Tuesday, August 16, 2016

From the Archives: The Tale of a Teenaged Sailor (and Embroiderer), 1850

Tuesday, August 16, 2016
Isabella reporting:

Not all 19thc embroidery was done by ladies in parlors. This sailor's uniform and sea bag were featured in one of my favorite exhibitions at
Winterthur, now nearly five years ago.  With Cunning Needle: Four Centuries of Embroidery was filled with stunning needlework that ranged from schoolgirl samplers to masterpieces by professional embroiderers. While some of the pieces might have represent more skill or sophistication than the two pieces shown here, none had a better story behind them. (Click on the photos to enlarge them to see the details.)

Standardized uniforms for enlisted sailors in the United State Navy were still a relatively new notion in the 1840s-50s, when this uniform was created. While sailors were required to wear the Navy-issued uniforms while on board ship, there was more leeway in what they could wear on shore. The shore-going uniform could be proudly embellished and embroidered to suit a sailor's tastes, as well as to reflect his skill with a needle. (Here's part of another elaborately embroidered shore-going uniform, a dark wool blouse from c. 1862.)
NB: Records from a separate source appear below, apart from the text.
AmNaRb2I6 (#166) / r²SCAN+rVV10 / ab-plane effective electron mass: 3.5 m₀ / c-axis electron effective mass: 1.6 m₀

Calculated properties

monoclinic NiFe2Rh6Ti3 (space group #12) by DFT-r2SCAN (remark: doubtful) -> heat of formation -0.59 eV/atom
tetragonal Pt8V (space group #139) by PBEsol+DMFT -> largest paramagnetic-state d-shell local moment at long times 0.318 μ_B, largest unscreened (instantaneous) d-shell local moment 1.875 μ_B, m*/m_band 1.051
monoclinic BaGeAs2O8 (space group #12), biaxial ε∥ = +0.8%, (001) plane by DFT-r2SCAN -> a-axis length 8.171 angstrom, cell length b 5.381 angstrom, unit cell dimension c 7.776 angstrom, density ρ 4.755 g/cm^3, average nearest-neighbour interatomic distance 1.796 angstrom, minimum first-shell distance around As 1.669 angstrom
monoclinic NiIrMo (space group #11) by DFT-r2SCAN -> calculated energy gap 0.00 eV
ScIrTiSi2 (space group C2/m) by DFT-r2SCAN -> DOS within ~0.2 eV of EF 0.423 states/eV per atom
orthorhombic ordered In0.5Ga0.5N (space group #65) by DFT-r2SCAN -> heat of formation 1.13 eV/atom
rhombohedral MnTlF6 (space group #148) by PBEsol+SOC -> magnetic moment 0.40 Bohr magnetons per atom
tetragonal Hf2N2O (space group #139) by GW (G0W0@HSE06) -> calculated energy gap 3.37 eV
trigonal Zr2O (space group #164) by DFT (LDA) -> cell volume per atom 15.4 Å³ per atom
V3Se4 (space group P-1), +1.5% uniaxial strain along [001] by DFT-PBEsol -> magnetic moment 0.00 Bohr magnetons per atom
Zn3NbAu4 (space group P4/mmm) by DFT-PBEsol -> density ρ 14.20 g/cm^3, average nearest-neighbour interatomic distance 2.738 angstrom, a-axis length 2.966 angstrom, unit cell dimension c 14.32 angstrom, ⟨dNN⟩ (Zn site, 12-fold coordination) 2.802 angstrom
rhombohedral ordered In0.2Al0.8P0.2As0.8 (space group #160) by SCAN -> cell volume per atom 23.3 Å³ per atom
tetragonal PbO2 (space group #141), biaxial ε∥ = +2%, (100) plane by DFT-PBEsol -> DOS within ~0.2 eV of EF 0.677 states/eV per atom, total energy per atom referenced to zero strain 7.264 meV per atom, direction-averaged in-plane stress σip (positive for tension) 3.395 GPa
monoclinic ordered Co3Al2.5Ga1.5 (space group #6), Pm ordering, 42% unlike pairs by DFT-PBEsol -> DOS within ~0.4 eV of EF 0.705 states/eV per atom, E − E(Pm order, 75% unlike pairs) 3.742 meV per atom
triclinic C16H10ZnN4O2 (space group #2) by HSE06+D3(BJ) (remark: doubtful: the cell isn't fully relaxed) -> cell volume per atom 9.9 Å³ per atom
cubic Al2La6NO (space group #225) by DFT-PBEsol -> cell volume per atom 24.9 Å³ per atom
Co2Pt3Ni2 (space group I4mm), -1.2% uniaxial strain along [110] by DFT-PBEsol -> DOS within ~0.2 eV of EF 1.129 states/eV per atom, spin polarisation near the Fermi level -58.71 %, largest local magnetic moment (spin contribution) 1.919 μ_B, total energy per atom referenced to zero strain 1.225 meV per atom, tension-positive uniaxial stress -2.636 GPa
hexagonal LaCmBr3Cl3 (space group #174), uniaxial strain ∥ [11-20]: -1.5% by DFT-r2SCAN -> magnetic moment 0.88 Bohr magnetons per atom
Ba2BiTaO6 (space group C2/m) by DFT-PBEsol -> cell volume per atom 15.5 Å³ per atom
IrCu11 (space group C2/m) by DFT-PBEsol -> lowest ω_opt(Γ) (< 0 if imaginary) 98.79 1/cm
rhombohedral NiBa3O4 (space group #167) by MACE-MPA-0 (machine-learned potential) -> cell volume per atom 19.3 Å³ per atom
trigonal VZr2Hf3N6 (space group #156) by PET-OMAD-S (machine-learned potential) -> lowest ω_opt(Γ) (< 0 if imaginary) 58.52 1/cm
tetragonal GaLaSrO4 (space group #107) by evGW0@r2SCAN -> calculated energy gap 5.47 eV
cubic Bi (space group #229) by SCAN -> DOS within ~0.2 eV of EF 0.623 states/eV per atom, average vF 14.08 10⁵ m/s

Calculated properties

We ran LDA on BiAgMgSr in F-43m, #216 and found that its compression modulus is 47 GPa.

When WTi in Amm2, #38 is calculated with HSEsol, the near-Fermi-level density of states (DOS, window half-width ≈ 0.2 eV) is 0.697 states/eV per atom.

When CuSbAs2 in I-42d is calculated with r2SCAN, the mean atomic volume is 24.2 Å3/atom.

When Ta3Ru in Pm-3n is calculated with PBEsol, the mean atomic volume is 16.6 Å3/atom.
Task: estimate the r2SCAN result for Pd6Cu2Au [P4_2/mnm, no. 136].
Answer: computed band gap 0.0 eV

Q: What does HSE06 give for Ag3NSeO3 [R3c, no. 161]?
A: The computed band gap is 2.0 eV.

Q: What does r2SCAN give for TmFePd6 [Fm-3m] (remark: 4f levels left out)?
A: The computed band gap is 0.0 eV.

Q: What does DD-r²SCANH with spin-orbit coupling give for TeO3 [Im-3, no. 204]?
A: The computed band gap is 3.5 eV.
In the lab, TeO3 (R-3c) shows an optical gap of 3.1 eV (at an unstated temperature, by diffuse reflectance).

Q: What does DD-r²SCANH with spin-orbit coupling give for CsBaBi [F-43m, no. 216]?
A: The computed band gap is 1.0 eV.

Task: estimate the r2SCAN result for CeCoB4 [Pbam, no. 55].
Answer: computed band gap 0.0 eV

Q: What does GW (G0W0 from r²SCAN) give for RbLi(NO3)2 [Pc, no. 7] (start: r²SCAN)?
A: The computed band gap is 7.9 eV.

Task: estimate the r2SCAN result for Mg2Co2H [P4/mmm, no. 123].
Answer: computed band gap 0.0 eV

Task: estimate the r2SCAN result for Ba3Y2P4 [Cmcm, no. 63].
Answer: computed band gap 0.7 eV

Q: What does HSE06 give for Sr4Sb2O9 [P2_1/c, no. 14]?
A: The computed band gap is 3.4 eV.

Q: What does r²SCAN+rVV10 give for NiGa2Sb3 [R3m, no. 160]?
A: The computed band gap is 0.0 eV.

Q: What does HSE06 give for Co2MnO5(OH) [Pmn21]?
A: The computed band gap is 1.3 eV.

Task: estimate the HSE06 result for SbTeSe [C2/m, no. 12].
Answer: computed band gap 0.0 eV

Q: What does r²SCAN+rVV10 give for Ge2MoS7 [P21/m]?
A: The computed band gap is 0.0 eV.

Q: What does HSE06 give for Ca2Mg3CdNiS7 [R3m, no. 160]?
A: The computed band gap is 2.5 eV.

Task: estimate the DD-RSH-CAM with spin-orbit coupling result for BaCl2 [P6_3/mmc, no. 194].
Answer: computed band gap 6.4 eV

Task: estimate the HSE06 result for RaMn2N2 [Pnma].
Answer: computed band gap 1.6 eV

Task: estimate the an optimally tuned hybrid with spin-orbit coupling result for LiScTe2 [R-3m].
Answer: computed band gap 1.2 eV

Q: What does HSE06+D3 give for WOI2 [Pmmn, no. 59]?
A: The computed band gap is 0.6 eV.

Task: estimate the HSE06 result for MnHfO3 [R-3, no. 148].
Answer: computed band gap 4.8 eV

Q: What does r²SCAN+U give for Fe2TiO5 [C2]?
A: The computed band gap is 2.4 eV.
As measured, Fe2TiO5 (Cmcm) has a band gap of 2.2 eV.

Q: What does DD-r²SCANH with spin-orbit coupling give for BaCO3 [Cmcm, no. 63]?
A: The computed band gap is 7.7 eV.

Q: What does HSE06 give for BaSiF6 [R-3m, no. 166]?
A: The computed band gap is 10.3 eV.

Q: What does r²SCAN+rVV10 give for CoInIrS4 [C2/m, no. 12]?
A: The computed band gap is 0.9 eV.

Calculated properties

Calculations on a (10-10) slab of AgLa3SiS7 (P63) (S termination above S and La, from the bulk band edges) with HSE06 yield an ionization energy of 6.27 eV.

Simulation summary

| Compound | Symmetry | System | Functional | Remark | Result |
|---|---|---|---|---|---|
| monoclinic hafnium oxide | - | Fe at an interstitial site, charge +1, spin 3/2, about Ci symmetry, nucleus: O with 1 Fe at 2.04 Å and 3 Hf at 2.12 to 2.16 Å, 2.04 Å from the atom with the most spin, mean of 2 alike | r²SCAN on HSE06 geometries | in a test radical the isotropic part was over 25% off the all-electron value | isotropic ¹⁷O hyperfine coupling a -13.2 MHz; axial ¹⁷O hyperfine coupling b (A∥ = a + 2b) -2.08 MHz |
| α-quartz silica | P3221 | Pt at an interstitial site, charge -1, spin 1/2, about C1 symmetry, nucleus: O with 2 Si at 1.62 to 1.63 Å and 1 Pt at 2.34 Å, 2.34 Å from the atom with the most spin | PBEsol on HSE06 geometries | this charge is never the stable one | isotropic ¹⁷O hyperfine coupling a -36.0 MHz; axial ¹⁷O hyperfine coupling b (A∥ = a + 2b) -4.17 MHz; quadrupole coupling eQVzz/h of ¹⁷O -4.99 MHz; net spin on the atom (in its Voronoi cell) 0.040 electrons |
| HfZrO4 | Pc | N on O's site, polar orthorhombic phase, Hf and Zr in alternate (001) planes, charge +2, spin 1/2, on the O site with 2 Hf and 1 Zr at a mean 2.11 Å, about C1 symmetry, nucleus: O with 2 Zr at 2.05 to 2.16 Å and 1 Hf at 2.10 Å, 2.57 Å from the atom with the most spin | DD-PBE0 on HSE06 geometries | - | isotropic ¹⁷O hyperfine coupling a -9.58 MHz; axial ¹⁷O hyperfine coupling b (A∥ = a + 2b) -5.72 MHz; quadrupole coupling eQVzz/h of ¹⁷O 1.71 MHz; net spin on the atom (in its Voronoi cell) 0.034 electrons |
| α-Al2O3 | R-3c | P on Al's site, charge -3, spin 1/2, about C1 symmetry, nucleus: O with 3 Al at 1.77 to 1.83 Å, 2.38 Å from the atom with the most spin | HSE06 | this charge is never the stable one | isotropic ¹⁷O hyperfine coupling a -78.8 MHz; axial ¹⁷O hyperfine coupling b (A∥ = a + 2b) -12.7 MHz; quadrupole coupling eQVzz/h of ¹⁷O 3.50 MHz; field-gradient asymmetry η 0.68; net spin on the atom (in its Voronoi cell) 0.083 electrons; net s spin on the atom (in its PAW sphere) 0.009 electrons |
| monoclinic zirconia | - | C at an interstitial site, charge -1, spin 1/2, about C1 symmetry, nucleus: O with 1 C at 1.40 Å and 3 Zr at 2.12 to 2.34 Å, 1.4 Å from the atom with the most spin | PBEsol on HSE06 geometries | this charge is never the stable one | isotropic ¹⁷O hyperfine coupling a -6.70 MHz; axial ¹⁷O hyperfine coupling b (A∥ = a + 2b) -23.2 MHz; quadrupole coupling eQVzz/h of ¹⁷O -4.08 MHz; net spin on the atom (in its Voronoi cell) 0.138 electrons |
| IGZO | P2/m | Ga monovacancy, Ga and Zn ordered in rows, charge 0, spin 1/2, about C1 symmetry, nucleus: O with 1 Zn at 1.99 Å and 3 In at 2.15 to 2.18 Å, 2.8 Å from the atom with the most spin | PBEsol on HSE06 geometries | the state is in doubt | isotropic ¹⁷O hyperfine coupling a 1.47 MHz; axial ¹⁷O hyperfine coupling b (A∥ = a + 2b) -4.96 MHz; quadrupole coupling eQVzz/h of ¹⁷O -1.02 MHz; net spin on the atom (in its Voronoi cell) 0.029 electrons |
crystal & space group & method & density of states within about 0.4 eV of the Fermi level [states/eV per atom] & energy of mixing from NbV2W9 and Ta2NbW9 in the Immm structure [meV/atom] \\
\hline
TaNbVW9 & Imm2 & r²SCAN+SOC & 0.399 & 3.418 \\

1. zinc-blende InP (F$\bar{4}$3m, no. 216): DFT (PBEsol) cell length a 5.879 Å, mass density 4.766 g/cc, mean nearest-neighbor separation 2.546 Å, shortest P–neighbor distance in the first coordination shell 2.546 Å, distance from P to its farthest first-shell neighbor 2.546 Å [lab value: a = 5.86 Å (zinc blende, powder XRD), density 4.787 g/cm³ (300 K)]
2. hexagonal diamond Si (P63/mmc): r2SCAN meta-GGA cell length a 3.829 Å, unit-cell parameter c 6.336 Å, mass density 2.318 g/cc, mean nearest-neighbor separation 2.351 Å, shortest interatomic distance involving Si 2.351 Å [lab value: a = 3.8, c = 6.28 Å (Si(IV), hexagonal hP4, 293 K, metastable phase); Si (cubic, Fd-3m): density 2.33 g/cm³ (298 K)]
3. bcc Rb: DFT (PBEsol) cell length a 5.573 Å, mass density 1.640 g/cc, mean nearest-neighbor separation 4.826 Å, shortest interatomic distance involving Rb 4.826 Å [lab value: a = 5.705 Å (bcc, 293 K), density 1.53 g/cm³ (cubic)]
4. ordered Si$_{0.5}$Ge$_{0.5}$ (P$\bar{6}$m2, no. 187), +1.2% (0001) biaxial strain: r2SCAN meta-GGA cell length a 3.952 Å, unit-cell parameter c 6.434 Å, mass density 3.843 g/cc, mean nearest-neighbor separation 2.392 Å, shortest Ge–neighbor distance in the first coordination shell 2.417 Å, distance from Ge to its farthest first-shell neighbor 2.472 Å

formula; symmetry; theory; result
Tm2Mn3Si5; P4/mnc; r²SCAN; "Bader partial charge averaged over Tm sites 1.56 e; Bader partial charge averaged over Mn sites 0.09 e; Bader partial charge averaged over Si sites -0.68 e"
TaIr2; Cmmm, orthorhombic; r²SCAN; "Bader partial charge averaged over Ta sites 1.63 e; Bader partial charge averaged over Ir sites -0.82 e"
Sr2Pd3Sn4Bi; P-4m2, tetragonal; r²SCAN; "Bader partial charge averaged over Sr sites 1.41 e; Bader partial charge averaged over Pd sites -0.90 e; Bader partial charge averaged over Sn sites 0.01 e; Bader partial charge averaged over Bi sites -0.15 e"
Sc6Co5Rh; Cmmm; r²SCAN; "Bader partial charge averaged over Sc sites 1.45 e; Bader partial charge averaged over Co sites -1.37 e; Bader partial charge averaged over Rh sites -1.87 e"
TaHPo2; R3m, rhombohedral; r2SCAN+rVV10; "Bader partial charge averaged over Ta sites 1.35 e; Bader partial charge averaged over H sites -0.52 e; Bader partial charge averaged over Po sites -0.41 e"
LiPtIn2; Fm-3m, cubic; r²SCAN; "Bader partial charge averaged over Li sites 0.86 e; Bader partial charge averaged over Pt sites -1.54 e; Bader partial charge averaged over In sites 0.34 e"
Ba6Rh2S; R-3, rhombohedral; r²SCAN; "Bader partial charge averaged over Ba sites 0.91 e; Bader partial charge averaged over Rh sites -1.81 e; Bader partial charge averaged over S sites -1.52 e"
RuRh6Pt; P4/mmm; r²SCAN; "Bader partial charge averaged over Ru sites 0.24 e; Bader partial charge averaged over Rh sites 0.02 e; Bader partial charge averaged over Pt sites -0.34 e"
SrRhPb; C2/m, monoclinic; r²SCAN; "Bader partial charge averaged over Sr sites 1.36 e; Bader partial charge averaged over Rh sites -0.92 e; Bader partial charge averaged over Pb sites -0.44 e"
BaPdAuAl2; P4/nmm, tetragonal; r²SCAN; "Bader partial charge averaged over Ba sites 1.26 e; Bader partial charge averaged over Pd sites -1.61 e; Bader partial charge averaged over Au sites -2.40 e; Bader partial charge averaged over Al sites 1.38 e"
Er2Ti3Si4; P41212, tetragonal; r²SCAN; "Bader partial charge averaged over Er sites 1.46 e; Bader partial charge averaged over Ti sites 1.21 e; Bader partial charge averaged over Si sites -1.63 e"
Cs8Br3Cl4F; C2/m; r2SCAN+rVV10; "Bader partial charge averaged over Cs sites 0.85 e; Bader partial charge averaged over Br sites -0.82 e; Bader partial charge averaged over Cl sites -0.86 e; Bader partial charge averaged over F sites -0.90 e"
Mg2Ag2Au3; C2/m, monoclinic; r²SCAN; "Bader partial charge averaged over Mg sites 1.61 e; Bader partial charge averaged over Ag sites -0.46 e; Bader partial charge averaged over Au sites -0.77 e"
La3Pd3Al; Cmcm; r²SCAN; "Bader partial charge averaged over La sites 1.32 e; Bader partial charge averaged over Pd sites -1.52 e; Bader partial charge averaged over Al sites 0.60 e"
C14H16F3NO2; P-1, triclinic; r2SCAN+rVV10; "Bader partial charge averaged over C sites 0.28 e; Bader partial charge averaged over H sites 0.11 e; Bader partial charge averaged over O sites -1.26 e; Bader partial charge averaged over N sites -1.14 e; Bader partial charge averaged over F sites -0.68 e"
C10H9ClN4S; P-1, triclinic; r2SCAN+rVV10; "Bader partial charge averaged over C sites 0.25 e; Bader partial charge averaged over H sites 0.12 e; Bader partial charge averaged over N sites -0.83 e; Bader partial charge averaged over S sites -0.03 e; Bader partial charge averaged over Cl sites -0.23 e"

This rare summer uniform and sea bar were owned, worn, and likely embroidered by Warren Opie, born in 1835. Growing up in a large family of comfortable means in Burlington, NJ, Warren's childhood effectively ended with his cordwainer (shoemaker) father's early death in 1848. Warren's mother struggled to support the family, and several of Warren's sisters were sent to live with other relatives. It's likely that Warren, too, felt the family's financial pressures, and in 1850, he enlisted in the U.S. Navy for a three-year tour of duty with the rating of a second-class boy. He was fifteen.

Warren served on the steam frigate Susquehanna, the flagship of the four-ship squadron commanded by Commodore Matthew Perry on his historic trip to Japan between 1850-1854. Warren would have had considerable time to make this sea bag and uniform on the long voyage between Norfolk, VA and Japan; it's possible that he learned to sew from his father, or perhaps from some of the other men in the crew. While the uniform shows the typical patriotic motifs – stars, eagles, anchors, and flags – popular among sailors, his bag features his parents, his two closest sisters, and landmarks from his hometown in New Jersey. Warren was visiting exotic countries on the far side of the world, but it's clear his heart still remained at home.

In Japan, Commodore Perry presented a letter from President Millard Fillmore to the ruler of Japan in an elaborate ceremony involving nearly all the American sailors in his squadron and thousands of Japanese officials, soldiers, and attendants. Records show that one of the American ship's boys carried the president's framed letter in the procession. It's tempting to imagine Warren, dressed in this splendidly embroidered summer-uniform, as the boy performing this important task.

Unfortunately, there's no documentation to tell what became of Warren after his three-year-tour was done; he last appears in navy records as having been promoted to "landsman," a full member of the crew. No one knows if he died at sea, or jumped ship in some foreign port, or returned to New Jersey to live a long and contented life, nor is there any record of how his uniform landed in the hands of the dealer who sold it to Mr. Du Pont for his collection. It's all another history-mystery – but what a wonderful legacy Warren Opie left in his embroidery!

Above: Summer uniform of an enlisted sailor, worn by Warren Opie, 1850-54, linen, silk, wool.
Sea Bag, owned by Warren Opie, 1850-54, linen, silk, wool, cotton.
From collection of Winterthur Museum, Garden, & Library

1 comments:

Historiann said...

Thanks for this beautiful photograph & memorial to Warren Opie, Boy Seaman!

My husband's grandfather rose from Boy Seaman to the rank of Rear Admiral in the Royal Canadian Navy ca. 1919-1964, and he was an avid twentieth-century needleworker. We still have some of the crewelwork Grampa did aboard ship during The War (WWII), when needlecrafts were still a popular and space-saving pasttime. Grampa continued to use his needle during and after his service--altar frontals and banners for his church, emblems for each ship he served on, and the seats of six dining-room chairs still in use by my Mother-in-Law.